We believe that effective assessment provides information to improve teaching and learning. We give learners regular feedback on their learning so that they understand what it is that they need to do better.

This allows us to base our lesson plans on a detailed knowledge of each pupil. We give parents and carers regular written and verbal reports on their child’s progress so that teachers, children and parents and carers are all working together to raise standards for all our children.

We intend to implement a “professional learning” programme for our teaching staff throughout 2017-18 which will ensure confidence and rigour in the implementation of new systems of assessment.
Our school statement needs to be read in conjunction with our current Teaching and Learning Policy.

Aims and objectives

The aims and objectives of assessment in our school are:

  • To enable our children to demonstrate what they know, understand and can do in their learning;
  • to help our children understand what they need to do next to improve;
  • to allow teachers to plan work that accurately reflects the needs of each child;
  • to provide regular information for parents and carers which enables them to support their child’s learning;
  • to provide school leaders and governors with information that allows them to make judgements about the effectiveness of the school.

Assessment is not a singular activity. It is about measurement of performance at a given point in time and a way of gaining information to promote future learning. Our first point of principle should be to hold on to aspects of assessment that aim to measure what we value rather than simply valuing what we are able to measure. Secondly, we acknowledge that there are two distinct types of assessment used by the school. These include:

  • Assessment for learning helps to identify the next steps needed to make progress. It takes account of pupils’ strengths as well as weaknesses.
  • Assessment of learning is more associated with judgements based on grades and ranks and with public accountability.
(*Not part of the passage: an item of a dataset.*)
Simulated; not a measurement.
{"material": "amorphous SiO₂/largely crystalline HfO₂ with an oxide layer of 75% Cs and 25% Pb", "family": "dipole layers between amorphous silica and largely crystalline hafnia", "design": {"dopant": "Cs", "codopant": "Pb", "share": 25}, "added_cations_1e14_per_cm2": {"Cs": 5.44, "Pb": 1.81}, "method": "Learned potentials made this structure. NEP89 quenched the two films, and PET-MAD relaxed them, and then, with every mass set to 25 u, melted the middle of the stack at 5000 K, held it at 3200 K for 4.5 ps, cooled it to 1400 K in 9 ps and then to 100 K, and relaxed it. r²SCAN at 500 eV (PAW, Γ point, dipole correction) then relaxed it for up to 12 steps, towards 0.12 eV/Å. Atoms tagged 0 stayed where the potentials put them, and those tagged 2 moved as one body. The undoped stacks' and crystalline oxides' values were calculated beforehand in the DFT code, with the same PAW files. A threshold shift is the vacuum step of a blank, which is the same stack with a layer of HfO₂, less this stack's.", "check_against_measurements": "This method missed its check: for six elements, differences between mean shifts were 0.32 V off, where 0.25 was allowed and predicting no change gives 0.44. That supports a large change's direction, and not its size. The other quantities are unchecked. No measured shift was compared for Cs. No measured shift was compared for Pb.", "limits": "There is no silicon channel, gate metal or fixed charge, and the layer was put at the interface by hand. The potentials have no explicit long-range electrostatics. PET-MAD's energies favour large dipoles more than r²SCAN's do, so it probably exaggerates differences between layers. The slab's free faces can set its gap. The melt's height is fixed by an assumed volume for each oxide, which the added thickness mostly repeats.", "note": "This is one small glass. Its step scatters from glass to glass by 0.6 to 1.2 V, depending on the layer, so only the mean of many is a prediction. A state's shares are as the DFT code divides it among the atoms, and another division would give other shares.", "zero_of_the_shifts": "The blank only adds HfO₂ to HfO₂, which should shift nothing, yet its vacuum step lies 0.26 ± 0.05 V from that of the stack with no layer, for an unknown cause. So the zero of these shifts is unsure by about that much, and those from the blank were mostly more negative than the measured ones.", "threshold_shift_of_all_cells_V": {"mean": -2.036, "standard_error": 0.105, "cells": 127, "mean_from_the_stack_with_no_layer": -1.767}, "r2SCAN": {"vacuum_step_hafnia_less_silica_eV": 0.227, "slab_gap_eV": 3.583, "highest_filled_state_shares": {"Si": 0.0, "O": 0.77, "Hf": 0.05, "Cs": 0.01, "Pb": 0.17}, "lowest_empty_state_shares": {"Si": 0.24, "O": 0.65, "Hf": 0.01, "Cs": 0.09, "Pb": 0.0}, "threshold_shift_V": -2.139, "largest_force_left_eV_per_angstrom": 0.08, "dopants": {"Cs": {"effective_coordination_number": 6.05, "oxygen_bond_angstrom": 3.11, "share_of_its_oxygens_on_Si": 0.58, "share_of_its_oxygens_on_Hf": 0.45}, "Pb": {"effective_coordination_number": 4.53, "oxygen_bond_angstrom": 2.425, "share_of_its_oxygens_on_Si": 0.11, "share_of_its_oxygens_on_Hf": 0.89}}, "Si_O_Si_bridges": 47, "oxygens_on_one_Si": 3, "O_O_bonds": 0}, "structure_from_the_learned_potentials": {"cell_angstrom": [10.5, 10.5, 30.0], "elements": "Si Si O O O O Si Si O Si Si Si O O Si O O O O O Si Si Si O Si Si O O Si Si O Si O O O O O Si Si O O O O O O O O O O O Si O Si O O O Si O O O Si O O O O O O O O Si Si O O O O O O O O Hf Hf O Hf Hf O O Hf O O Hf Hf O O O Hf O O O O O O O Hf O O Hf Hf Hf Hf O O Hf Hf O O O Hf Hf O O O O O O Hf O O Hf Hf O O O O Hf O O Hf O O O Hf O Hf O Cs Cs O Cs O Cs Cs Pb O Cs O O Pb", "tags": "0101000101110111110101010110000011101111000110111011010110100001100110101222221122222221122112121212111111122221122122211121221212122111112211111111111111111", "positions_angstrom": [[0.085, 1.847, 6.231], [1.491, 8.638, 9.343], [5.733, 1.923, 8.894], [2.895, 4.597, 12.108], [9.48, 2.924, 5.6], [9.494, 8.159, 6.171], [8.336, 3.964, 6.227], [0.843, 8.192, 12.36], [6.788, 7.422, 5.941], [2.842, 4.564, 10.49], [7.046, 1.623, 9.778], [4.0, 9.115, 10.732], [6.843, 3.628, 5.652], [3.61, 5.978, 10.343], [3.292, 6.398, 11.964], [8.663, 3.032, 13.403], [4.823, 6.173, 12.682], [9.718, 8.042, 12.835], [8.656, 5.58, 6.122], [7.315, 6.881, 12.898], [0.212, 9.227, 6.522], [9.813, 4.272, 13.845], [4.4, 2.756, 8.499], [9.242, 5.479, 14.685], [8.275, 7.118, 6.603], [8.056, 6.796, 9.801], [0.667, 8.285, 10.685], [4.267, 8.167, 5.16], [3.259, 9.254, 5.91], [3.869, 7.798, 8.278], [1.657, 8.867, 5.799], [5.261, 3.991, 5.913], [4.814, 10.206, 11.704], [6.779, 5.963, 10.524], [1.738, 6.79, 12.606], [4.216, 2.88, 5.288], [3.586, 8.05, 11.825], [6.379, 0.082, 12.054], [6.32, 5.842, 12.123], [3.564, 3.29, 9.78], [1.594, 2.156, 5.682], [10.28, 0.24, 6.035], [2.362, 7.375, 8.706], [4.802, 8.34, 9.539], [2.646, 9.715, 9.975], [8.092, 7.309, 8.223], [8.391, 1.434, 8.949], [10.317, 4.62, 12.296], [7.305, 2.802, 10.878], [3.715, 9.208, 7.48], [7.311, 2.923, 12.495], [8.148, 8.135, 10.712], [5.203, 6.975, 5.839], [6.516, 4.321, 12.732], [8.313, 3.641, 7.807], [6.496, 1.505, 12.918], [8.189, 8.14, 12.336], [0.012, 2.103, 7.833], [9.383, 5.882, 10.065], [4.516, 6.73, 7.279], [3.172, 1.799, 5.959], [5.078, 5.465, 5.213], [3.427, 1.845, 7.57], [1.301, 4.736, 10.018], [9.784, 3.31, 10.109], [3.462, 0.288, 5.403], [4.916, 3.97, 7.525], [7.285, 9.464, 12.83], [6.972, 0.24, 10.582], [9.313, 2.744, 8.701], [10.328, 4.733, 10.694], [0.502, 9.185, 8.141], [5.489, 1.858, 19.769], [4.185, 4.192, 23.028], [1.709, 2.436, 24.785], [4.518, 5.941, 24.839], [9.767, 2.434, 24.84], [1.709, 5.939, 24.786], [5.647, 9.425, 19.942], [9.414, 6.002, 19.484], [3.075, 9.438, 23.312], [6.958, 9.44, 24.784], [5.663, 7.687, 24.414], [0.411, 4.184, 24.415], [4.185, 0.689, 23.028], [1.657, 7.689, 22.827], [0.41, 7.685, 24.414], [8.012, 9.404, 21.084], [9.808, 9.004, 17.267], [0.413, 0.684, 24.415], [8.326, 9.437, 23.312], [5.363, 3.415, 17.164], [2.972, 6.002, 21.243], [9.437, 0.686, 23.027], [4.15, 2.346, 18.151], [6.908, 7.685, 22.827], [2.438, 2.742, 17.008], [1.709, 9.437, 24.785], [3.426, 4.241, 19.164], [6.959, 5.94, 24.787], [8.564, 4.172, 19.312], [2.511, 9.423, 21.212], [6.838, 0.674, 20.6], [10.118, 2.696, 17.558], [8.122, 2.213, 21.128], [1.698, 7.564, 20.748], [2.123, 4.171, 20.699], [3.074, 5.941, 23.312], [5.66, 0.687, 24.415], [4.517, 9.438, 24.839], [6.955, 2.437, 24.784], [3.747, 6.262, 18.321], [9.26, 9.367, 19.099], [9.768, 5.935, 24.837], [1.658, 4.188, 22.829], [0.683, 5.589, 20.301], [8.324, 2.435, 23.313], [8.325, 5.936, 23.312], [4.515, 2.441, 24.84], [0.023, 0.342, 19.786], [2.767, 7.821, 19.061], [10.151, 5.666, 17.574], [9.435, 4.183, 23.028], [0.698, 2.748, 20.274], [3.075, 2.44, 23.312], [6.907, 0.687, 22.828], [4.734, 0.426, 17.267], [5.66, 4.189, 24.416], [9.454, 2.309, 19.412], [6.905, 4.189, 22.829], [8.031, 7.6, 18.991], [1.658, 0.69, 22.827], [9.436, 7.686, 23.025], [6.774, 7.651, 20.575], [8.081, 6.124, 21.15], [2.358, 5.607, 16.946], [4.243, 9.495, 18.527], [10.404, 7.966, 20.016], [4.186, 7.69, 23.026], [9.767, 9.435, 24.839], [1.789, 0.796, 20.64], [2.99, 2.384, 21.249], [0.941, 3.994, 16.77], [5.434, 6.477, 19.649], [7.092, 5.846, 16.546], [1.266, 1.386, 11.58], [1.398, 9.456, 13.123], [0.962, 0.44, 15.838], [8.089, 0.661, 18.964], [4.147, 8.819, 14.602], [7.375, 1.463, 16.211], [6.395, 4.14, 20.442], [0.506, 3.597, 14.78], [3.979, 3.745, 14.611], [4.585, 7.827, 17.325], [2.905, 0.493, 19.042], [0.196, 7.211, 16.089]]}, "structure_after_r2SCAN": {"cell_angstrom": [10.5, 10.5, 30.0], "elements": "Si Si O O O O Si Si O Si Si Si O O Si O O O O O Si Si Si O Si Si O O Si Si O Si O O O O O Si Si O O O O O O O O O O O Si O Si O O O Si O O O Si O O O O O O O O Si Si O O O O O O O O Hf Hf O Hf Hf O O Hf O O Hf Hf O O O Hf O O O O O O O Hf O O Hf Hf Hf Hf O O Hf Hf O O O Hf Hf O O O O O O Hf O O Hf Hf O O O O Hf O O Hf O O O Hf O Hf O Cs Cs O Cs O Cs Cs Pb O Cs O O Pb", "tags": "0101000101110111110101010110000011101111000110111011010110100001100110101222221122222221122112121212111111122221122122211121221212122111112211111111111111111", "positions_angstrom": [[0.085, 1.847, 6.231], [1.469, 8.62, 9.344], [5.733, 1.923, 8.894], [2.83, 4.551, 12.058], [9.48, 2.924, 5.6], [9.494, 8.159, 6.171], [8.336, 3.964, 6.227], [0.794, 8.113, 12.314], [6.788, 7.422, 5.941], [2.798, 4.519, 10.445], [7.044, 1.569, 9.735], [3.95, 9.072, 10.723], [6.843, 3.628, 5.652], [3.585, 5.916, 10.293], [3.245, 6.326, 11.92], [8.578, 2.845, 13.218], [4.771, 6.102, 12.635], [9.675, 7.965, 12.812], [8.656, 5.58, 6.122], [7.252, 6.832, 12.867], [0.212, 9.227, 6.522], [9.692, 4.018, 13.697], [4.4, 2.756, 8.499], [9.055, 5.205, 14.519], [8.275, 7.118, 6.603], [8.028, 6.76, 9.789], [0.611, 8.22, 10.644], [4.267, 8.167, 5.16], [3.259, 9.254, 5.91], [3.869, 7.798, 8.278], [1.657, 8.867, 5.799], [5.261, 3.991, 5.913], [4.776, 10.143, 11.672], [6.746, 5.924, 10.49], [1.687, 6.714, 12.535], [4.216, 2.88, 5.288], [3.535, 7.974, 11.769], [6.332, 0.016, 11.993], [6.267, 5.789, 12.086], [3.542, 3.247, 9.768], [1.594, 2.156, 5.682], [10.28, 0.24, 6.035], [2.362, 7.375, 8.706], [4.792, 8.328, 9.534], [2.605, 9.694, 9.976], [8.092, 7.309, 8.223], [8.392, 1.416, 8.906], [10.294, 4.537, 12.246], [7.251, 2.773, 10.8], [3.715, 9.208, 7.48], [7.189, 2.848, 12.404], [8.115, 8.092, 10.702], [5.203, 6.975, 5.839], [6.454, 4.262, 12.682], [8.313, 3.641, 7.807], [6.367, 1.453, 12.819], [8.145, 8.082, 12.325], [0.012, 2.103, 7.833], [9.351, 5.836, 10.036], [4.516, 6.73, 7.279], [3.172, 1.799, 5.959], [5.078, 5.465, 5.213], [3.427, 1.845, 7.57], [1.265, 4.708, 9.95], [9.767, 3.261, 10.118], [3.462, 0.288, 5.403], [4.916, 3.97, 7.525], [7.255, 9.426, 12.792], [6.956, 0.185, 10.533], [9.313, 2.744, 8.701], [10.308, 4.696, 10.658], [0.502, 9.185, 8.141], [4.969, 0.844, 19.502], [3.657, 3.184, 22.675], [1.18, 1.428, 24.432], [3.989, 4.933, 24.486], [9.239, 1.426, 24.487], [1.18, 4.931, 24.433], [5.142, 8.424, 19.701], [8.925, 5.014, 19.152], [2.546, 8.43, 22.959], [6.429, 8.432, 24.431], [5.134, 6.679, 24.061], [-0.117, 3.176, 24.062], [3.657, -0.319, 22.676], [1.129, 6.681, 22.474], [-0.118, 6.677, 24.061], [7.538, 8.411, 20.736], [9.161, 8.05, 16.905], [-0.115, -0.323, 24.062], [7.797, 8.429, 22.959], [5.003, 2.413, 16.904], [2.473, 5.021, 20.85], [8.909, -0.322, 22.674], [3.732, 1.371, 17.84], [6.379, 6.677, 22.474], [2.088, 1.815, 16.621], [1.18, 8.429, 24.432], [2.934, 3.224, 18.859], [6.431, 4.932, 24.434], [8.065, 3.19, 18.902], [2.003, 8.433, 20.857], [6.344, -0.317, 20.281], [9.727, 1.769, 17.211], [7.632, 1.236, 20.771], [1.164, 6.574, 20.412], [1.611, 3.164, 20.373], [2.546, 4.933, 22.96], [5.132, -0.32, 24.062], [3.988, 8.43, 24.486], [6.427, 1.429, 24.431], [3.306, 5.325, 18.14], [8.714, 8.391, 18.756], [9.24, 4.927, 24.484], [1.129, 3.18, 22.476], [0.149, 4.603, 20.044], [7.796, 1.427, 22.96], [7.797, 4.928, 22.959], [3.986, 1.433, 24.488], [-0.473, -0.636, 19.351], [2.251, 6.891, 18.745], [9.795, 4.745, 17.293], [8.907, 3.176, 22.676], [0.178, 1.761, 19.93], [2.546, 1.432, 22.959], [6.379, -0.321, 22.475], [4.298, -0.56, 17.035], [5.132, 3.181, 24.063], [8.961, 1.334, 19.032], [6.377, 3.181, 22.476], [7.52, 6.594, 18.672], [1.129, -0.318, 22.474], [8.908, 6.679, 22.672], [6.297, 6.662, 20.279], [7.591, 5.107, 20.812], [2.021, 4.663, 16.722], [3.739, 8.525, 18.301], [9.914, 6.984, 19.596], [3.658, 6.682, 22.673], [9.239, 8.427, 24.486], [1.26, -0.196, 20.292], [2.459, 1.374, 20.902], [0.617, 3.134, 16.571], [4.98, 5.454, 19.39], [6.688, 5.081, 16.235], [1.163, 1.339, 11.806], [1.372, 9.371, 13.055], [0.665, -0.54, 15.941], [7.568, -0.306, 18.617], [4.118, 8.466, 14.58], [7.023, 0.556, 15.903], [5.934, 3.134, 20.089], [0.31, 3.202, 14.555], [3.673, 3.271, 14.494], [4.153, 6.877, 17.109], [2.368, -0.466, 18.686], [-0.043, 6.424, 15.947]]}, "run_times": ["melt and quench of 2 cells with the learned potential PET-MAD, 64 runs (157 atoms): 2,016 to 4,639 s each on 4 vCPUs (AMD EPYC, Intel Xeon).", "r²SCAN relaxation, 127 runs (157 atoms): 111 to 1,214 s each on 16 vCPUs (AMD EPYC, Intel Xeon).", "HSE06 single point, 4 runs (157 atoms): 427 to 659 s each on 16 vCPUs (AMD EPYC)."]}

Therefore we use the following formal assessment procedures to measure outcomes against all schools nationally:

• End of EYFS
% of pupils achieving a “Good Level of Development”

• Phonics Screening Test at the end of Year 1
% of pupils achieving the required level to pass the screening check

• End of KS1 and KS2
Outcomes at the end of Key Stage One and Key Stage Two are measured by calculating the percentage of children working at the expected standard.
Some children will be able to demonstrate a deeper level of knowledge and understanding.
Children who able to problem solve, use reasoning, and those that are able to demonstrate the application of skills learnt in a variety of contexts are described as 'Working at Greater Depth'.

At the end of Key Stage Two there is an additional measure. Progress is the measure of improvement from one point to the next assessment point. Progress nationally is currently measured from the end of Key Stage One to the End of Key Stage Two.